#### Required action:
Within the data below, copy each line where the string "ordered" is found.

(Collected data entries)
Computed values

VS2 (P42/mnm), +1.12% shear strain between [001] and [110] / r2SCAN / density of electronic states g(E) within roughly 0.2 eV on either side of the Fermi level 0.827 states/eV per atom / strain energy 0.488 meV atom⁻¹ / τ_shear 0.824 GPa
Pd₅PbAs (palladium lead arsenide) (No. 123) / PBEsol / computed E_gap 0.00 eV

Formula, Symmetry, Case, Method, Calculated bandgap energy [eV], experiment
Cs2NaInI4, P2/m, -, r2SCAN, 3.0, -
ordered Si0.5Ge0.1Sn0.4, I-4m2, 4 GPa, HSE06, 0.8, -
ordered Lu2Se1.5S1.5, Pmc21, -, rev-vdW-DF2, 0.6, -
Ag2LaMg2, I4/mmm, -, HSE06, 0.0, -
Al2LiKSi2, P4mm, -, LDA, 0.0, -
Zn3LiPt2Zr3, P-62m, -, HSE06, 0.0, -
Al2Ga2As3Sb, Cmm2, "+3% uniaxial deformation along [010], cell otherwise fixed", MN15, 2.1, -
B4 MgSe, -, "biaxial ε_∥ = +2.4%, (10-10) plane", GW (G0W0 from r2SCAN), 4.3, "unstrained MgSe (zincblende, F-43m): band gap = 4.0 eV"
CdNi2Si2, I4/mmm, -, HISS, 0.0, -
Sn2CaBaTe4, P2/m, -, HSE06, 1.5, -
Ge2Si3C2, R3m, -, PBEsol, 0.0, -
Cs2HgGeSe4, I-42m, "-3.6% uniaxial strain along [110], other dimensions held", HSE06, 2.5, -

Simulation summary

2H-gallium phosphide, at 6 GPa; LDA; theoretical minimum direct energy gap: 1.445 eV [lab value: GaP (P63mc): band gap = 2.19 eV (nanostructure, film, 10 K, photoluminescence excitation)]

Calculated properties

Calculations on BiOBr (Pnma) (+1.5% biaxial strain in the (001) plane) with r2SCAN yield an a of 7.510 angstrom, a unit cell dimension b of 3.972 angstrom, a c-axis lattice parameter of 9.220 angstrom, a volumetric mass density of 7.364 g/cm3, an average nearest-neighbour interatomic distance of 2.454 angstrom and a shortest Bi–X distance (X in the first shell) of 2.146 angstrom. Experimentally, unstrained BiOBr (tetragonal, P4/nmm) has a density of 8.11 g/cm³. Calculations on Ba3Sn2 (P43212, #96) (uniaxial [001] strain of +1%) with PBEsol yield a V/N of 38.2 Å3/atom.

Computed values

According to r²SCAN, Ca2MgS3 in P-3m1, no. 164 has a formation energy of -2.2 eV/atom. At the HSE level, Ca4SeSF4 in Cmmm, no. 65 shows a formation energy of -3.3 eV/atom. According to r²SCAN, AlGa2NAs2 in Imm2, no. 44 has a formation energy of -0.4 eV/atom. According to GGA-PBEsol, TiGeO4 in I-4m2, no. 119 has a formation energy of -2.4 eV/atom. At the GAM level, ScInAl2N4 in R3m, no. 160 shows a formation energy of -0.2 eV/atom. According to r²SCAN+D3(BJ), Na2PbI4 in Cmmm has a formation energy of -1.4 eV/atom. According to r²SCAN, TaW2Mo2 in I4/mmm has a formation energy of -0.1 eV/atom. According to LAK, InGaAl2Sb4 in P-4m2, no. 115 has a formation energy of -0.3 eV/atom. According to SevenNet-0 (machine-learned potential), Zn2AlIn3O8 in R-3m has a formation energy of -1.8 eV/atom. According to HSE, MgCdB4C4 in P2/m (remark: doubtful: it includes the strain energy of another functional's geometry) has a formation energy of 0.0 eV/atom. At the r²SCAN+D3(BJ)-ATM level, KCuS in Cmcm, no. 63 shows a formation energy of -0.9 eV/atom. According to BEEF-vdW, LaV2CoIr in Cmcm, no. 63 has a formation energy of -0.3 eV/atom.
FrAg<sub>3</sub>F<sub>6</sub> (#1) by r²SCAN → splitting between the top valence band and the next same-spin band 0.15 eV
Sc<sub>4</sub>CoIr (#15) by r²SCAN → heat of formation -0.49 eV/atom
SrPt4B4 (I4/m) by r²SCAN → density of states at the Fermi level with spin-orbit coupling 0.22 per eV per atom
shandite-type Rh<sub>3</sub>Tl<sub>2</sub>S<sub>2</sub> by r²SCAN → average QTAIM atomic volume of Rh 16.3 Å³, average QTAIM atomic volume of Tl 21.2 Å³, average QTAIM atomic volume of S 20.1 Å³
Li<sub>3</sub>AmSb<sub>2</sub> (#164) by r²SCAN → heat of formation -0.86 eV/atom
C12H18Br2 (P21/c) by HSE06 → calculated minimum direct energy gap 5.67 eV, calculated electronic band gap E<sub>g</sub> with SOC included 5.66 eV
Ho(C<sub>2</sub>O<sub>4</sub>)F·4H<sub>2</sub>O (#15) by r²SCAN+rVV10 (remark: 4f levels left out) → hydrostatic pressure coefficient of the energy gap -16.9 meV/GPa, calculated band gap volume deformation potential 0.59 eV, calculated dE_g^dir/d ln V 0.64 eV, bulk modulus −V(∂P/∂V) 34.8 GPa
Zr<sub>6</sub>RhAl<sub>2</sub> (#189) by r²SCAN → reflectance dip wavelength 520 nm, reflectance at the dip 52 %
Sc<sub>3</sub>Ru<sub>3</sub>SiAs<sub>2</sub> (#189) by r²SCAN → ρλ product along the least favorable axis 174 ×10⁻¹⁶ Ω m²
BaSnAs (#129) by r²SCAN+rVV10 → number of electrons in occupied 5p states per Ba atom 6.0, band center ε_5p − E<sub>F</sub> of occupied Ba states -13.24 eV, number of electrons in occupied 5s states per Sn atom 1.6, band center ε_5s − E<sub>F</sub> of occupied Sn states -6.95 eV, number of electrons in occupied 5p states per Sn atom 2.5, number of electrons in occupied 4s states per As atom 1.7
SrLaPtAu (#38) by r²SCAN → ρλ product along the least favorable axis 20.2 ×10⁻¹⁶ Ω m²
CaCdUF8 (I-4m2) by r²SCAN+U → convex hull distance ΔE<sub>hull</sub> 79 meV atom⁻¹, D<sub>calc</sub> 5.49 g cm⁻³
NiIr<sub>5</sub> (#8) by r²SCAN → V<sub>zz</sub>(Ni) -1.89 ×10²¹ V/m², EFG asymmetry (Ni) 0.68, size of the Ni NMR quadrupolar coupling C<sub>Q</sub> 7.41 MHz, position of the highest-frequency peak in the nickel NQR spectrum 3.98 MHz
Sc<sub>4</sub>ZnGa<sub>3</sub> (#166) by r²SCAN → Sc-3d N(E<sub>F</sub>) per eV per Sc atom 0.72, Zn-3d N(E<sub>F</sub>) per eV per Zn atom 0.010, Ga-4s N(E<sub>F</sub>) per eV per Ga atom 0.022, Ga-4p N(E<sub>F</sub>) per eV per Ga atom 0.13
NaMoF4 (P21/c) by r²SCAN+U → average partial charge on sodium by Bader partitioning 0.91 e, average partial charge on molybdenum by Bader partitioning 2.18 e, average partial charge on fluorine by Bader partitioning -0.77 e
C<sub>20</sub>H<sub>18</sub>O<sub>2</sub> (#2) by r²SCAN+rVV10 → electron effective mass m<sub>e</sub>* along the b direction 19 m₀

#### Task output:
ordered Si0.5Ge0.1Sn0.4, I-4m2, 4 GPa, HSE06, 0.8, -
ordered Lu2Se1.5S1.5, Pmc21, -, rev-vdW-DF2, 0.6, -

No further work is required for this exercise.